_What you have to do_
Your answer should be the exact lines of the data below from the one containing "O -10.56 10.371 2.113" through the one containing "O -4.235 6.306 4.19"; please include nothing else.

Segment Start: Extracted material

Lattice="-6.306 4.204 6.306 -6.306 -6.306 4.204 6.306 4.204 6.306" pbc="T T T"
O -2.103 -2.128 2.078
Mg -2.071 -0.029 2.079
O 0.035 -0.007 2.067
Ni -3.15 1.054 3.989
Mg -4.22 -4.233 4.188
O -4.243 -2.221 4.205
Mg -2.071 -2.163 4.189
O -1.871 -0.219 4.161
Mg 0.074 -0.027 4.184
O 0.126 2.138 4.198
Mg 2.134 2.098 4.199
Mg -4.58 -0.366 4.315
Mg -1.725 2.471 4.332
Mg -2.113 0.015 6.219
Mg -4.197 2.09 6.218
Mg -6.284 -4.226 6.276
O -4.197 -4.22 6.296
Mg -4.194 -2.158 6.335
O -6.309 -2.105 6.294
O -2.116 -2.116 6.293
O -4.285 -0.075 6.338
Mg -6.366 0.015 6.335
O 0.02 0.013 6.291
O -6.332 2.097 6.291
Mg 0.061 2.098 6.349
O 2.115 2.089 6.296
O -2.018 2.184 6.341
Mg 2.108 4.194 6.304
O 4.198 4.198 6.301
O -4.179 -2.095 8.412
Mg -2.109 -2.076 8.388
O -8.37 -1.985 8.399
Mg -6.202 -2 8.392
Mg -8.411 0.025 8.399
O -6.297 0.023 8.407
Mg -4.186 0.02 8.39
O -2.114 0.016 8.373
Mg -0.023 -0.003 8.377
Mg -6.289 2.105 8.392
O -4.192 2.101 8.366
Mg -2.109 2.108 8.384
O -0.005 2.091 8.421
Mg 2.105 2.077 8.389
O 2.03 4.133 8.362
Mg -4.196 4.191 8.377
O -2.109 4.217 8.399
Mg -0.026 4.205 8.378
O -10.499 -2.089 10.488
O -6.301 -2.095 10.475
Mg -8.408 -2.044 10.542
O -8.41 0.001 10.502
Mg -6.296 0.002 10.502
O -4.198 -0.016 10.5
Mg -2.118 -0.022 10.493
O -0.017 -0.029 10.483
Mg -0.104 1.995 10.494
O -6.252 2.06 10.494
Mg -4.195 2.086 10.49
O -2.128 2.085 10.48
O -4.188 4.194 10.488
Mg -2.137 4.194 10.492
O -0.128 4.164 10.507
O -2.121 6.313 10.498
Mg -0.076 6.332 10.486
O 1.869 6.523 10.463
Mg -8.414 0.003 12.601
O -6.339 -0.007 12.583
Mg -4.235 0.023 12.59
O -2.036 0.057 12.556
Mg -6.316 2.109 12.593
O -4.204 2.126 12.582
Mg -2.119 2.115 12.584
Mg -4.2 4.201 12.596
O -2.118 4.206 12.6
Mg -2.112 6.306 12.601
O -6.359 2.144 14.692
Mg -4.235 2.163 14.686
O -4.212 4.209 14.696
Mg -6.305 2.091 16.787

A periodic cell (Mg39NiO39, charge +1, atomic moments summing to 1 μB), relaxed in r2SCAN:
79
Lattice="-6.306 4.204 6.306 -6.306 -6.306 4.204 6.306 4.204 6.306" pbc="T T T"
Mg -2.029 -0.105 1.996
O -2.103 -2.13 2.091
O 0.022 -0.02 2.084
Ni -3.055 1.409 3.531
Mg -4.22 -4.219 4.19
O -4.226 -2.16 4.202
Mg -2.094 -2.137 4.194
O -2.024 -0.095 4.165
Mg 0.036 -0.02 4.186
O 0.146 2.114 4.214
Mg 2.143 2.088 4.198
Mg -4.416 -0.224 4.266
Mg -1.635 2.478 4.572
Mg -6.274 -4.231 6.287
O -4.196 -4.219 6.294
O -6.302 -2.115 6.305
Mg -4.192 -2.141 6.31
O -2.113 -2.102 6.288
Mg -6.346 0.005 6.307
O -4.214 -0.012 6.275
Mg -2.102 -0.003 6.283
O 0.006 0.006 6.291
O -6.346 2.093 6.315
Mg -4.232 2.109 6.313
O 2.127 2.087 6.314
O -0.013 4.181 6.274
Mg 2.109 4.183 6.282
O 4.198 4.184 6.279
O -2.068 2.12 6.381
Mg 0.11 2.072 6.405
O -4.179 -2.091 8.392
Mg -2.11 -2.09 8.392
O -8.377 -2.022 8.419
Mg -6.194 -2.005 8.374
Mg -8.421 0.008 8.389
O -6.296 0.014 8.386
Mg -4.184 0.014 8.379
O -2.107 0.002 8.386
Mg -0.012 -0.016 8.399
Mg -6.292 2.09 8.396
O -4.199 2.097 8.389
Mg -2.101 2.093 8.415
O 0.009 2.088 8.429
Mg 2.112 2.069 8.408
Mg -4.205 4.195 8.402
O -2.111 4.203 8.417
Mg -0.034 4.188 8.402
O 2.056 4.176 8.383
O -10.502 -2.098 10.507
O -8.42 0.004 10.5
Mg -6.351 0 10.456
O -4.229 -0.013 10.451
Mg -2.104 -0.027 10.468
O -0.005 -0.025 10.493
Mg -0.056 2.036 10.51
O -6.296 2.082 10.499
Mg -4.207 2.109 10.471
O -2.121 2.071 10.501
O -4.196 4.184 10.502
Mg -2.123 4.179 10.505
O -0.064 4.166 10.509
O -2.121 6.3 10.499
Mg -0.102 6.313 10.507
Mg -8.433 -2.027 10.586
O 1.84 6.407 10.597
Mg -4.404 0.062 12.396
O -2.038 -0.041 12.524
Mg -8.428 0.005 12.606
O -6.367 -0.009 12.572
Mg -6.34 2.12 12.602
O -4.215 2.075 12.593
Mg -2.108 2.08 12.602
Mg -4.197 4.18 12.599
O -2.116 4.184 12.601
Mg -2.112 6.281 12.596
O -6.348 2.12 14.692
Mg -4.235 2.118 14.708
O -4.214 4.189 14.698
Mg -6.299 2.088 16.787

A periodic cell (Mg39NiO39, charge +3, atomic moments summing to 2.8 μB), relaxed in r2SCAN:
79
Lattice="-6.306 4.204 6.306 -6.306 -6.306 4.204 6.306 4.204 6.306" pbc="T T T"
Mg -1.867 -0.248 1.851
O -2.09 -2.145 2.097
O 0.04 -0.015 2.091
Ni -3.134 1.124 3.213
Mg -4.211 -4.226 4.202
O -4.218 -2.161 4.213
Mg -2.105 -2.165 4.205
O -2.1 0.004 4.188
Mg 0.072 0.001 4.202
O -4.251 2.107 4.205
O 0.079 2.113 4.213
Mg 2.13 2.096 4.206
Mg -4.482 -0.278 4.433
Mg -1.77 2.389 4.503
Mg -6.234 -4.216 6.298
O -4.196 -4.219 6.3
O -6.314 -2.118 6.302
O -2.119 -2.075 6.282
Mg -6.366 0.007 6.346
O -4.217 -0.004 6.327
O -0.015 0.026 6.29
O -6.306 2.1 6.292
O 2.121 2.121 6.339
O -4.194 4.185 6.278
O 0.01 4.199 6.314
Mg -4.193 -2.161 6.35
Mg -2.106 0.01 6.363
Mg -4.21 2.106 6.36
O -2.09 2.114 6.357
Mg 0.08 2.101 6.389
O -8.393 -2.063 8.408
O -4.185 -2.1 8.4
Mg -2.098 -2.105 8.387
Mg -6.227 -2.04 8.391
Mg -8.422 -0.003 8.401
O -6.308 -0.001 8.399
Mg -4.194 0.003 8.396
O -2.095 0 8.401
Mg -0.002 -0.005 8.405
Mg 2.113 2.034 8.424
Mg -6.254 2.055 8.409
O -4.193 2.1 8.402
Mg -2.098 2.104 8.422
O 0.025 2.116 8.436
Mg -4.188 4.204 8.4
O -2.114 4.2 8.417
Mg -0.072 4.201 8.415
O 2.131 4.24 8.451
Mg -4.198 -2.108 10.448
Mg -6.373 -0.009 10.447
Mg -2.107 -0.018 10.438
O -2.095 -2.118 10.462
O -8.422 -0.005 10.503
O -4.221 -0.002 10.453
O -0.02 -0.031 10.518
Mg -0.069 2.025 10.512
O -6.316 2.11 10.506
O -2.121 2.068 10.523
Mg -4.197 2.152 10.451
O -4.196 4.209 10.509
Mg -2.128 4.195 10.504
O -0.063 4.188 10.518
O -2.115 6.305 10.496
Mg -0.08 6.308 10.501
Mg -8.426 -2.044 10.574
Mg -4.49 0.236 12.331
Mg -8.434 0.003 12.612
O -6.371 0.004 12.591
O -2.096 -0.02 12.6
O -4.217 2.129 12.595
Mg -6.369 2.165 12.604
Mg -2.106 2.153 12.602
Mg -4.207 4.212 12.605
O -2.118 4.199 12.609
Mg -2.113 6.253 12.556
O -6.295 2.09 14.684
Mg -4.207 2.16 14.699
O -4.216 4.197 14.708
Mg -6.256 2.094 16.75

A periodic cell (Mg80NiO80, charge +2, atomic moments summing to 1.9 μB), relaxed in r2SCAN:
161
Lattice="-4.204 8.408 8.408 -8.408 8.408 -4.204 -4.204 -8.408 8.408" pbc="T T T"
Mg -8.425 6.305 -2.091
O -6.315 6.302 -2.103
O -8.409 8.403 -2.104
O -4.202 2.105 0.004
Mg -2.103 2.1 -0.009
Mg -8.412 4.203 0.006
O -6.306 4.201 0.003
Mg -4.209 4.198 -0.01
Mg -10.502 6.296 0.005
O -8.411 6.3 -0.002
Mg -6.326 6.3 -0.013
O -10.506 8.397 -0.001
Mg -8.408 8.388 -0.003
Mg -10.502 10.456 -0.008
O -4.176 0.02 2.108
Mg -2.094 -0.002 2.099
Mg -6.212 0.081 2.1
O -10.513 2.106 2.1
Mg -8.404 2.125 2.105
O -6.289 2.118 2.108
Mg -4.183 2.119 2.101
O -2.091 2.12 2.115
Mg -10.507 4.203 2.099
O -8.407 4.201 2.102
Mg -6.315 4.204 2.098
O -4.187 4.217 2.116
O -10.507 6.297 2.106
Mg -8.414 6.297 2.098
O -6.322 6.303 2.091
Mg -10.51 8.366 2.106
O -8.409 8.396 2.101
Mg -6.316 8.403 2.098
O -10.524 10.418 2.114
Mg -8.397 10.456 2.099
Mg -10.768 12.285 2.321
O -4.181 -2.106 4.217
O -10.512 0.009 4.212
O -6.304 -0.007 4.195
Mg -4.186 -0.008 4.206
Mg -10.515 2.112 4.206
O -8.409 2.11 4.208
Mg -6.312 2.109 4.205
O -4.189 2.113 4.214
O -10.51 4.201 4.199
Mg -8.409 4.205 4.198
O -6.311 4.204 4.203
Mg -4.251 4.205 4.205
O -12.609 6.299 4.2
Mg -10.502 6.296 4.202
O -8.413 6.302 4.204
Mg -6.339 6.309 4.195
O -4.259 6.319 4.186
O -10.515 8.387 4.219
Mg -8.412 8.396 4.206
O -6.326 8.415 4.199
O -12.609 10.503 4.2
O -8.423 10.519 4.19
O -10.525 12.594 4.227
Mg -6.216 -2.111 4.279
Mg -8.419 0.06 4.261
Mg -10.511 10.432 4.272
Mg -6.308 -4.213 6.31
O -4.207 -4.207 6.3
Mg -8.414 -2.104 6.32
O -6.304 -2.108 6.311
Mg -4.187 -2.114 6.318
Mg -10.518 0.003 6.314
O -8.412 0 6.31
Mg -6.317 -0.01 6.309
O -4.214 -0.021 6.305
Mg -4.279 2.02 6.304
Mg -12.609 2.068 6.27
O -10.513 2.104 6.31
Mg -8.411 2.107 6.312
O -6.32 2.09 6.302
O -12.604 4.196 6.284
Mg -10.471 4.2 6.271
O -8.404 4.202 6.304
Mg -6.334 4.199 6.307
O -4.257 4.183 6.319
Mg -12.597 6.3 6.262
O -10.513 6.297 6.318
Mg -8.402 6.307 6.302
O -6.321 6.309 6.305
Mg -4.299 6.328 6.325
O -12.619 8.392 6.32
Mg -10.505 8.392 6.322
O -8.414 8.41 6.307
Mg -6.326 8.423 6.308
Mg -12.614 10.511 6.316
O -10.515 10.496 6.32
Mg -8.409 10.508 6.314
O -12.617 12.605 6.317
Mg -10.518 12.604 6.327
O -8.415 12.611 6.3
Mg -12.457 4.059 8.267
O -4.207 -6.307 8.401
O -6.309 -4.209 8.399
Mg -4.202 -4.21 8.389
O -8.421 -2.105 8.393
Mg -6.309 -2.105 8.378
O -10.512 -0.009 8.409
Mg -8.414 -0.002 8.399
O -6.307 0.004 8.394
Mg -4.205 -0.016 8.406
O -12.603 2.078 8.4
Mg -10.473 2.063 8.406
O -8.403 2.094 8.41
Mg -6.315 2.105 8.402
O -14.685 4.221 8.434
O -10.475 4.192 8.399
Mg -8.39 4.199 8.406
O -6.314 4.199 8.411
O -12.582 6.267 8.413
Mg -10.447 6.3 8.399
O -8.395 6.308 8.405
Mg -6.318 6.311 8.418
O -4.226 6.3 8.422
Mg -12.608 8.438 8.411
O -10.514 8.396 8.425
Mg -8.393 8.414 8.406
O -6.308 8.414 8.409
Mg -4.218 8.411 8.408
O -12.611 10.505 8.414
Mg -10.505 10.517 8.41
O -14.713 12.607 8.409
Mg -4.265 4.206 8.467
Ni -13.802 5.442 9.657
Mg -8.486 -2.105 10.434
O -6.318 -2.092 10.43
Mg -6.305 0.063 10.441
Mg -6.299 -4.211 10.458
O -8.406 -0.008 10.512
O -10.516 2.105 10.506
Mg -8.406 2.103 10.507
O -6.303 2.106 10.504
O -12.581 4.196 10.469
Mg -10.451 4.189 10.506
O -8.396 4.198 10.511
Mg -6.311 4.202 10.521
O -10.393 6.321 10.525
Mg -8.361 6.308 10.516
O -6.304 6.304 10.515
O -12.594 8.444 10.523
Mg -14.743 8.478 10.527
O -14.893 6.431 10.624
Mg -12.239 6.56 10.756
Mg -6.562 -1.882 12.3
O -6.32 0.026 12.599
Mg -8.475 0.059 12.617
Mg -10.523 2.109 12.611
O -8.417 2.112 12.606
Mg -6.309 2.121 12.609
Mg -12.613 4.2 12.639
O -10.52 4.213 12.598
Mg -8.395 4.2 12.614
O -12.598 6.317 12.64
Mg -14.743 6.321 12.675
O -8.434 0.019 14.708
O -10.524 2.109 14.705
Mg -8.424 2.114 14.713

A periodic cell (Mg80NiO80), relaxed in r2SCAN:
161
Lattice="-4.204 8.408 8.408 -8.408 8.408 -4.204 -4.204 -8.408 8.408" pbc="T T T"
Mg -8.405 6.307 -2.116
O -6.307 6.301 -2.129
O -8.404 8.401 -2.113
O -4.197 2.117 -0.009
Mg -2.098 2.107 -0.005
Mg -8.411 4.212 -0.008
O -6.308 4.212 -0.013
Mg -4.205 4.211 -0.012
Mg -10.501 6.302 0
O -8.406 6.304 -0.008
Mg -6.305 6.304 -0.013
Mg -8.404 8.395 -0.011
O -4.164 0.031 2.103
Mg -2.085 0.004 2.092
Mg -6.189 0.118 2.097
O -10.513 2.131 2.105
O -6.279 2.143 2.099
Mg -4.176 2.133 2.095
O -2.096 2.096 2.088
Mg -8.4 2.153 2.1
Mg -10.514 4.21 2.107
O -8.407 4.215 2.098
Mg -6.302 4.219 2.092
O -4.211 4.211 2.086
O -10.507 6.297 2.11
Mg -8.402 6.302 2.098
O -6.308 6.305 2.091
Mg -10.514 8.359 2.107
O -8.404 8.381 2.099
O -10.56 10.371 2.113
Mg -8.387 10.435 2.096
Mg -10.892 12.229 2.223
O -2.104 -4.2 4.209
O -4.18 -2.1 4.218
O -10.506 0.026 4.207
O -6.29 0.018 4.2
Mg -4.19 -0.006 4.207
O -2.101 -0.017 4.199
O -12.611 2.115 4.208
Mg -10.515 2.117 4.212
O -8.407 2.128 4.216
Mg -6.312 2.117 4.205
O -4.219 2.086 4.213
Mg -2.1 2.07 4.182
O -2.175 4.13 4.172
Mg -12.615 4.207 4.215
O -10.511 4.208 4.211
Mg -8.412 4.212 4.206
O -6.322 4.205 4.198
Mg -4.236 4.205 4.182
O -12.608 6.3 4.22
Mg -10.505 6.299 4.218
O -8.405 6.304 4.201
Mg -6.314 6.308 4.194
O -4.235 6.306 4.19
O -10.513 8.382 4.218
Mg -8.403 8.398 4.208
O -6.311 8.404 4.203
O -8.419 10.488 4.205
O -10.601 12.523 4.248
Mg -6.24 -2.102 4.26
Mg -8.412 0.068 4.259
Mg -10.517 10.442 4.257
Mg -6.317 -4.203 6.302
O -4.204 -4.2 6.316
Mg -8.41 -2.101 6.302
O -6.294 -2.106 6.328
Mg -4.199 -2.115 6.326
Mg -10.513 -0.005 6.298
O -8.412 0.012 6.324
Mg -6.329 -0.024 6.319
O -4.227 -0.038 6.316
Mg -4.318 1.988 6.306
Mg -12.611 2.096 6.305
O -10.512 2.106 6.311
Mg -8.424 2.107 6.323
O -6.344 2.076 6.312
O -12.606 4.205 6.32
Mg -10.503 4.208 6.312
O -8.408 4.205 6.308
Mg -6.351 4.197 6.309
O -4.341 4.154 6.316
Mg -12.599 6.313 6.32
O -10.488 6.31 6.303
Mg -8.403 6.311 6.303
O -6.326 6.311 6.302
Mg -4.276 6.33 6.299
O -12.608 8.421 6.301
Mg -10.504 8.402 6.32
O -8.405 8.412 6.306
Mg -6.314 8.429 6.301
Mg -12.62 10.509 6.307
O -10.514 10.496 6.319
Mg -8.407 10.521 6.295
O -12.636 12.609 6.316
Mg -10.52 12.61 6.297
O -6.308 -4.202 8.412
O -8.408 -2.103 8.403
Mg -6.305 -2.109 8.42
O -10.51 -0.014 8.401
Mg -8.413 -0.003 8.414
O -6.312 -0.011 8.417
Mg -4.213 -0.02 8.425
O -12.611 2.067 8.393
Mg -10.506 2.091 8.415
O -8.409 2.1 8.414
Mg -6.328 2.089 8.421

Segment End: Extracted material

_Problem solution_
O -10.56 10.371 2.113
Mg -8.387 10.435 2.096
Mg -10.892 12.229 2.223
O -2.104 -4.2 4.209
O -4.18 -2.1 4.218
O -10.506 0.026 4.207
O -6.29 0.018 4.2
Mg -4.19 -0.006 4.207
O -2.101 -0.017 4.199
O -12.611 2.115 4.208
Mg -10.515 2.117 4.212
O -8.407 2.128 4.216
Mg -6.312 2.117 4.205
O -4.219 2.086 4.213
Mg -2.1 2.07 4.182
O -2.175 4.13 4.172
Mg -12.615 4.207 4.215
O -10.511 4.208 4.211
Mg -8.412 4.212 4.206
O -6.322 4.205 4.198
Mg -4.236 4.205 4.182
O -12.608 6.3 4.22
Mg -10.505 6.299 4.218
O -8.405 6.304 4.201
Mg -6.314 6.308 4.194
O -4.235 6.306 4.19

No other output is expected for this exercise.